New tall glass towers are being constructed at an incredible pace and most of them are designed for living rather than for work.
The population of the central business district, which is the area hemmed in by Great Ancoats Street, Trinity Way, and Mancunian Way, is expected to balloon to over 100,000 by 2025.
This is all the more remarkable when you consider that just 500 people lived there in 1990 (over a half a million people live in Manchester as a whole, and some 2.8 million live in Greater Manchester).
There has not been anything quite like it since the height of the Industrial Revolution, when the population doubled every decade, before it sharply declined in the aftermath of the two world wars and following the slum clearances of the 1960s.
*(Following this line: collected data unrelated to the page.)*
Simulation summary

1. orthorhombic Rb4AuI3 (Cmmm): r²SCAN (remark: without LO-TO splitting) highest optical phonon frequency at Γ 90 cm⁻¹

{"compound": "Ir2PdPtO8 (iridium palladium platinum oxide)", "space_group": "#71", "method": "vdW-DF", "density of electronic states g(E) within roughly 0.4 eV on either side of the Fermi level [states/eV per atom]": 0.685}
{"compound": "β′-MoO3", "system": "(001) biaxial strain, ε = +1%", "method": "DFT (r2SCAN)", "lowest zone-center optical phonon frequency (negative if imaginary) [cm^-1]": 35.80, "mean electronic dielectric constant ε∞": 5.378, "n∞ (orientational average)": 2.319, "measured": "unstrained MoO3 (Pnma): electronic permittivity 5.31, refractive index 2.3"}
{"compound": "Ga3BP3Sb", "space_group": "#156", "method": "DFT (PBEsol)", "V/N [Å3/atom]": 20}
{"compound": "Pd2AuIn intermetallic", "space_group": "#123", "method": "LAK", "V/N [Å3/atom]": 18}
{"compound": "Zr3In2Al intermetallic", "space_group": "#123", "method": "LDA+SOC", "density of electronic states g(E) within roughly 0.2 eV on either side of the Fermi level [states/eV per atom]": 0.792}
{"compound": "Li2GeS3", "space_group": "Cc", "method": "hybrid DFT (HSE06)", "V/N [Å3/atom]": 20}
{"compound": "SnGe3Si6", "space_group": "#119", "system": "uniaxially strained by -2% along [110]", "method": "DFT (PBEsol)", "V/N [Å3/atom]": 22}
{"compound": "Tl2ZrCl4I2", "space_group": "#12", "method": "rSCAN", "CBM effective mass [m₀]": 1.75}
{"compound": "NaHI2", "space_group": "#140", "method": "DFT (r2SCAN)", "CBM effective mass [m₀]": 0.29}
{"compound": "TiCu3 intermetallic", "space_group": "#221", "system": "constrained to the TiPd3 lattice", "method": "DFT-LDA", "density of electronic states g(E) within roughly 0.2 eV on either side of the Fermi level [states/eV per atom]": 1.576, "mean magnitude of the group velocity on the Fermi surface [10⁵ m/s]": 2.193, "spin polarisation in the vicinity of the Fermi level [%]": 25.32, "largest on-site spin moment [μB]": 0.558}
{"compound": "CaAg2SiS3Se", "space_group": "#1", "method": "DFT (PBEsol)", "calculated E_gap [eV]": 0.3}
{"compound": "InSc2Zr intermetallic", "space_group": "#123", "method": "WC", "density of electronic states g(E) within roughly 0.2 eV on either side of the Fermi level [states/eV per atom]": 0.966, "mean magnitude of the group velocity on the Fermi surface [10⁵ m/s]": 2.790}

Back then, as Deyan Sudjic, former director of the Design Museum wrote recently in the FT: “The wealthy lived in Cheshire. The ambitious left for London.
“Real change began while the idea of high-rise living was still regarded as a spirit-crushing failure,” Sudjic adds.
“When the IRA detonated a truck bomb outside the Arndale shopping centre in 1996, Manchester had only just finished demolishing 3,280 flats in Hulme, 20 years after they were completed. The city’s politicians, who had already been thinking about the future (bidding unsuccessfully to stage the Olympics), commissioned the planning consultancy EDAW and architect Ian Simpson to draw up a vision for what central Manchester could become. Their main priority was bringing people into the city.”
In the last five years 27 towers have been constructed to house over 60,000 residents, with 20 more currently being constructed and another 50 working their way through the planning system.
This includes a 71 floor giant on Great Jackson Street that will be one of the tallest residential towers in Europe at 250 metres.
At the heart of this transformation has been the architect Ian Simpson, who designed one of the first of the new wave of high rises, Beetham Tower, which stands at 47 stories.
Simpson, who today lives in the two story penthouse, complete with an olive grove, is unapologetic about Manchester’s skyward growth.
“This is a unique opportunity to bring life into the city centre. We can’t afford to miss it. There can never be too many new towers.”